When I was a young kid and right into my early twenties, I never really thought much about my roots. I was listening to 'Out Of Doors' a BBC Radio Scotland production a few days ago about Norman MacCaig and Assynt. It was of special interest to me because I love the Assynt region of Scotland. It's barren, wild and contains some of the oldest geology known on this planet.
I'm headed there this Saturday to run a week long workshop there, so this is a timely post.
I'd be lying if I said that I'd always loved poetry, but like Scottish music, I find that they are growing on me as time has passes.

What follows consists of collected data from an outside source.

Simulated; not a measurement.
{"formula": "Y3CoGa5", "space_group": "P-62m", "property": "orbital make-up of the electronic states", "method": {"name": "r²SCAN, with Löwdin's projections of the states", "program": "our DFT code", "known_error": "In our tests on 61 crystals, our DFT code and VASP agreed within 0.05 eV on a centre and 1 point on a share nine times in ten, but another choice of orbitals often changes a share by 10 to 60% of itself, and typically moves a centre by 0.1 eV, or by 0.3 for an early metal's d and 0.7 for a metal's p."}, "notes": ["Our DFT code projects the states on free atoms' orbitals, made orthogonal by Löwdin's method, and our own script averages over energy, so counts and shares are approximate.", "A shell's centre is the mean energy of the middle 80% of its filled states, over all its element's atoms, and its marks are the means around their 10% and 90% points. Its count includes its share of the bonds, so a formally empty shell has one too.", "Energies are from the Fermi level, and states are counted down to −12 eV, or −17 for Y 4d, Ga 4s and Ga 4p. A shell may have gaps between its marks, so its centre is a mean and needn't be a level. Weight in a distant band can pull a mark far out, and the centre too.", "Densities of states are of both spins, and are converged to about 5%, except beside narrow peaks and in dips. Those at the Fermi level are averaged over about 0.1 eV, so beside a steep edge they take in its tail.", "The rest of the states lies in shells that aren't named, such as most elements' outer s, or in no orbital, as between the atoms. Most metals' empty p shells aren't projected on, so their neighbours' counts and shares take in part of that weight.", "The d shell of Y is wide enough to take in part of the neighbours' states, so its weight in the filled states and at the Fermi level can be too high.", "The remaining notes are on the crystal's structure and ground state.", "r²SCAN puts the magnetic metals Cr, Fe and Co too low in energy beside many of their compounds, so one that has been made can seem unstable, most of all where that element is among its competing phases."], "values": {"filled_shells": {"Y 4d": {"electrons_per_atom": 2.1, "centre_eV": -2.09, "lower_mark_eV": -6.4, "upper_mark_eV": -0.4}, "Co 3d": {"electrons_per_atom": 8.0, "centre_eV": -1.14, "lower_mark_eV": -2.2, "upper_mark_eV": -0.5}, "Ga 4s": {"electrons_per_atom": 1.0, "centre_eV": -6.48, "lower_mark_eV": -9.0, "upper_mark_eV": -2.8}, "Ga 4p": {"electrons_per_atom": 2.3, "centre_eV": -2.58, "lower_mark_eV": -6.9, "upper_mark_eV": -0.6}}, "states_at_the_fermi_level_per_eV_per_atom": 0.33, "mean_states_per_eV_per_atom_in_ranges_from_the_fermi_level": {"−1.5 to 0 eV": 0.97, "−0.3 to 0 eV": 0.48, "0 to 0.3 eV": 0.27, "0 to 1.5 eV": 0.35}, "shares_at_the_fermi_level_percent": {"Y 4d": 36, "Ga 4p": 34, "Co 3d": 22, "Ga 4s": 3, "the rest": 5}, "states_at_the_fermi_level_per_eV_per_atom_of_its_element": {"Y 4d": 0.36, "Co 3d": 0.65, "Ga 4s": 0.018, "Ga 4p": 0.2}}, "structure": {"cell": {"a": 6.864, "c": 4.216}, "sites": [["Y", "3f", 0.4002, 0, 0], ["Co", "1a", 0, 0, 0], ["Ga", "2d", "1/3", "2/3", 0.5], ["Ga", "3g", 0.7698, 0, 0.5]], "relaxed_in": "r²SCAN", "starting_structure": "a calculated one from the Open Quantum Materials Database"}, "ground_state": {"method": "r²SCAN", "program": "our DFT code", "energy_above_hull_meV_per_atom": 26, "magnetic_order": "none"}, "notes_on_the_results": {"notes": ["Within 1.5 eV of the Fermi level the density of states, per eV and atom and averaged over about 0.1 eV, is highest (1.74) at −0.90 eV. It stays above half of that from −1.08 to −0.43 eV. Within 1.5 eV of the Fermi level it is lowest (0.25) at +0.35 eV."]}, "run_times": {"this_property": ["Our DFT code, r²SCAN single point with density of states (9 atoms, 324 k-points, 1,936-point k-mesh for the density of states): 24 s on 16 vCPUs (AMD EPYC)."]}}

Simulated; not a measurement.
{"formula": "LiPbBrCl2", "space_group": "Cmcm", "property": "orbital make-up of the electronic states", "method": {"name": "r²SCAN+rVV10, with Löwdin's projections of the states", "program": "our DFT code", "known_error": "In our tests on 61 crystals, our DFT code and VASP agreed within 0.05 eV on a centre and 1 point on a share nine times in ten, but another choice of orbitals often changes a share by 10 to 60% of itself, and typically moves a centre by 0.1 eV, or by 0.3 for an early metal's d and 0.7 for a metal's p."}, "notes": ["Our DFT code projects the states on free atoms' orbitals, made orthogonal by Löwdin's method, and our own script averages over energy, so counts and shares are approximate.", "A shell's centre is the mean energy of the middle 80% of its filled states, over all its element's atoms, and its marks are the means around their 10% and 90% points. Its count includes its share of the bonds, so a formally empty shell has one too.", "Energies are from the valence-band top, and states are counted down to −17 eV. A shell may have gaps between its marks, so its centre is a mean and needn't be a level. Weight in a distant band can pull a mark far out, and the centre too.", "The shares of the highest filled and the lowest empty state are means over any states that are degenerate with them. Those within 0.3 eV can differ, since a flatter band nearby can outweigh that state.", "The rest of the states lies in shells that aren't named, such as most elements' outer s, or in no orbital, as between the atoms. Most metals' empty p shells aren't projected on, so their neighbours' counts and shares take in part of that weight.", "These states are calculated without spin–orbit coupling, which would split Br 4p and Pb 6p.", "The remaining notes are on the crystal's structure and ground state.", "Without spin–orbit coupling, the gap in r²SCAN+rVV10 of a halide of Tl or Pb is typically about 10% too narrow.", "With spin–orbit coupling a gap in r²SCAN+rVV10 is usually too narrow, so it needn't be nearer the real one than the gap without."], "structure": {"cell": {"a": 4.163, "b": 15.956, "c": 7.706}, "sites": [["Li", "4a", 0, 0, 0], ["Pb", "4c", 0, 0.3126, 0.25], ["Br", "4c", 0, 0.4953, 0.25], ["Cl", "8f", 0, 0.1544, 0.4959]], "relaxed_in": "r²SCAN+rVV10", "starting_structure": "a calculated one from the Alexandria database"}, "values": {"filled_shells": {"Pb 6s": {"electrons_per_atom": 2.0, "centre_eV": -5.86, "lower_mark_eV": -7.3, "upper_mark_eV": -0.4}, "Pb 6p": {"electrons_per_atom": 1.3, "centre_eV": null, "lower_mark_eV": null, "upper_mark_eV": -1.3}, "Br 4p": {"electrons_per_atom": 5.6, "centre_eV": -1.13, "lower_mark_eV": -2.7, "upper_mark_eV": -0.3}, "Cl 3p": {"electrons_per_atom": 5.5, "centre_eV": -1.9, "lower_mark_eV": -3.3, "upper_mark_eV": -0.6}}, "shares_within_0.3_eV_of_the_valence_band_top_percent": {"Br 4p": 49, "Cl 3p": 36, "Pb 6s": 12, "Pb 6p": 2, "the rest": 1}, "shares_within_0.3_eV_of_the_conduction_band_bottom_percent": {"Pb 6p": 75, "Cl 3p": 11, "Br 4p": 2, "Pb 6s": 1, "the rest": 11}, "shares_of_the_highest_filled_state_percent": {"Br 4p": 47, "Cl 3p": 37, "Pb 6s": 13, "Pb 6p": 2, "the rest": 1}, "shares_of_the_lowest_empty_state_percent": {"Pb 6p": 76, "Cl 3p": 10, "Br 4p": 2, "Pb 6s": 1, "the rest": 12}}, "ground_state": {"method": "r²SCAN+rVV10", "program": "our DFT code", "energy_above_hull_meV_per_atom": 52, "magnetic_order": "none"}, "notes_on_the_results": {"notes": ["Part of Pb 6p lies far down, among the s bands, which pull its lower mark down to −14.1 eV, and can pull its centre too, which comes out at −4.12 eV, so neither is given as a value."]}, "run_times": {"this_property": ["Our DFT code, r²SCAN+rVV10 single point with density of states (10 atoms, 144 k-points, 1,568-point k-mesh for the density of states): 26 s on 16 vCPUs (Intel Xeon)."]}}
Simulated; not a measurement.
{"formula": "Li2CaSnF8", "space_group": "I-4", "property": "effective masses", "method": {"name": "r²SCAN without spin–orbit coupling or phonons, as the bare bands' conductivity masses, averaged over each edge's carriers at 300 K", "program": "The DFT code and BoltzTraP2 26.3.1", "known_error": "We have no test on bands as narrow as its holes', whose masses depend strongly on the functional, and whose real carriers often hop as small polarons, while in our tests the electrons' masses of 12 semiconductors were 8% off HSE06's."}, "notes": ["A carrier's mass is the harmonic mean over directions.", "The distance to the next band is the least at one k-point, among the states within 0.1 eV of the edge.", "Coordinates of k are in the reciprocal axes of the conventional cell.", "The remaining notes are on the crystal's structure and ground state.", "The gap of a halide in r²SCAN is typically 25 to 35% too narrow, by our tests."], "values": {"electron_mass_mₑ": 0.93, "electron_masses_by_direction_mₑ": {"in the ab plane": 0.97, "along c": 0.87}, "electron_density_of_states_mass_mₑ": 0.9, "effective_density_of_conduction_states_at_300_K_per_cm3": 2.2e+19, "conduction_bottom_at": "Γ", "distance_to_the_next_conduction_band_eV": 4.1, "hole_mass_mₑ": 8.5, "hole_masses_by_direction_mₑ": {"in the ab plane": 21, "along c": 3.9}, "hole_density_of_states_mass_mₑ": 19, "effective_density_of_valence_states_at_300_K_per_cm3": 2.1e+21, "valence_top_at": "near k = (0.11, 0.17, 1)", "distance_to_the_next_valence_band_eV": 0.0}, "structure": {"cell": {"a": 5.074, "c": 10.467}, "sites": [["Li", "2a", 0, 0, 0], ["Li", "2c", 0, 0.5, 0.25], ["Ca", "2b", 0, 0, 0.5], ["Sn", "2d", 0, 0.5, 0.75], ["F", "8g", 0.1478, 0.2872, 0.9105], ["F", "8g", 0.188, 0.7863, 0.3201]], "relaxed_in": "r²SCAN", "starting_structure": "a calculated one from the Open Quantum Materials Database"}, "ground_state": {"method": "r²SCAN", "program": "dft", "energy_above_hull_meV_per_atom": 42, "magnetic_order": "none"}, "run_times": {"this_property": ["r²SCAN single point with band energies, 3 runs (12 atoms, 75 k-points): from 10 s (bands at 1 k-point) to 19 s (bands at 85 k-points) on 4 vCPUs (Intel Xeon), summing to 47 s.", "r²SCAN single point with band energies, 3 runs (12 atoms, 75 k-points): from 16 s (bands at 320 k-points) to 27 s (bands at 298 k-points) on 16 vCPUs (Intel Xeon), summing to 61 s.", "BoltzTraP2, band interpolation and Boltzmann transport (12 atoms, 7 bands, 410 irreducible k-points): 8 s on 4 vCPUs (AMD EPYC).", "Together these used 20 vCPU-minutes."]}}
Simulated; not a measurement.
{"formula": "GdScO2", "space_group": "R-3m", "property": "effective masses", "method": {"name": "r²SCAN without spin–orbit coupling or phonons, as the bare bands' conductivity masses, averaged over each edge's carriers at 300 K", "program": "The DFT code and BoltzTraP2 26.3.1", "known_error": "We have no test on magnets, whose masses depend strongly on the functional."}, "notes": ["A carrier's mass is the harmonic mean over directions.", "The distance to the next band is the least at one k-point, among the states within 0.1 eV of the edge.", "Spin–orbit coupling on its heavy atoms can change the masses markedly.", "The moments are held in their order, which a real crystal may have lost at 300 K. Another order, even of nearly the same energy, can halve or double a heavy mass.", "Values are capped at 50 mₑ. A heavier mass is only rough, and the interpolation's noise can make it far too light.", "The remaining notes are on the crystal's structure and ground state.", "r²SCAN can choose the wrong magnetic order, or give one to a crystal that really has none."], "caution": "The crystal's structure or ground state is in some doubt; see the notes after the results.", "structure": {"cell": {"a": 3.629, "c": 18.304}, "sites": [["Gd", "3a", 0, 0, 0], ["Sc", "3b", 0, 0, 0.5], ["O", "6c", 0, 0, 0.3902]], "relaxed_in": "r²SCAN", "starting_structure": "a calculated one from the Alexandria database"}, "values": {"electron_mass_mₑ": 1.2, "electron_masses_by_direction_mₑ": {"in the ab plane": 0.82, "along c": 32}, "electron_density_of_states_mass_mₑ": 6.0, "effective_density_of_conduction_states_at_300_K_per_cm3": 3.7e+20, "distance_to_the_next_conduction_band_of_its_spin_eV": 0.1, "hole_mass_mₑ": 1.3, "hole_masses_by_direction_mₑ": {"in the ab plane": 0.85, "along c": "over 50"}, "hole_density_of_states_mass_mₑ": 3.3, "effective_density_of_valence_states_at_300_K_per_cm3": 1.5e+20, "distance_to_the_next_valence_band_of_its_spin_eV": 0.37}, "ground_state": {"method": "r²SCAN", "program": "dft", "energy_above_hull_meV_per_atom": 101, "magnetic_order": "antiferromagnetic"}, "notes_on_the_results": {"notes": ["Holes: 0.85 mₑ in the ab plane and 86 along c, with a harmonic mean of 1.27. Their density-of-states mass, with all bands and valleys, is 3.35 mₑ. At the edge's own wavevector, the next band of its spin lies 0.42 eV lower. Among the states within 0.1 eV of the edge, that vertical distance falls to about 0.37 eV.", "The magnetic cell is twice as large as the crystal's primitive cell. That folds the bands, so the next band can be the same one, brought from another wavevector.", "The remaining notes are on the crystal's structure and ground state.", "In r²SCAN, a gap as narrow as this crystal's is often half the real one, or less."]}, "run_times": {"this_property": ["r²SCAN single point with band energies, 2 runs (8 atoms, 289 k-points, spin-polarised): 21 s (bands at 2 k-points) and 27 s (bands at 49 k-points) on 4 vCPUs (AMD EPYC).", "r²SCAN single point with band energies, 4 runs (8 atoms, 289 k-points, spin-polarised): from 20 s (bands at 252 k-points) to 25 s (bands at 320 k-points) on 16 vCPUs (AMD EPYC), summing to 88 s.", "BoltzTraP2, band interpolation and Boltzmann transport (8 atoms, 8 bands, 517 irreducible k-points): 7 s on 4 vCPUs (AMD EPYC).", "Together these used 27 vCPU-minutes."]}}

I'm now 43, and I find that I seem to have a very passionate bonding for my home land. I've done a lot of traveling over the past decade and I've been to many wonderful places, seen some amazing sights and photographed some very special light. But it's only in the past few years that I've come to accept how Scottish I am, and I now feel I'm embracing my own roots. Scotland it seems, was perhaps the most exotic landscape of them all.
Anyway, listening to this radio broadcast about one of Scotland's most notable Poets and how much he loved Assynt, made me think more about my roots and I wondered if having roots makes you more connected to your landscape?
I know what the answer is (for me), but i'd like to hear what you think?
I've had people on my workshops from India, USA, Holland, Switzerland, Portugal, Poland, Chec Repuplic, Germany, England, Ireland, Canada, Australia. I never really asked them how connected they felt to their own land. But I'd love to hear if you think your affections for your home land make a difference to you and how you photograph it?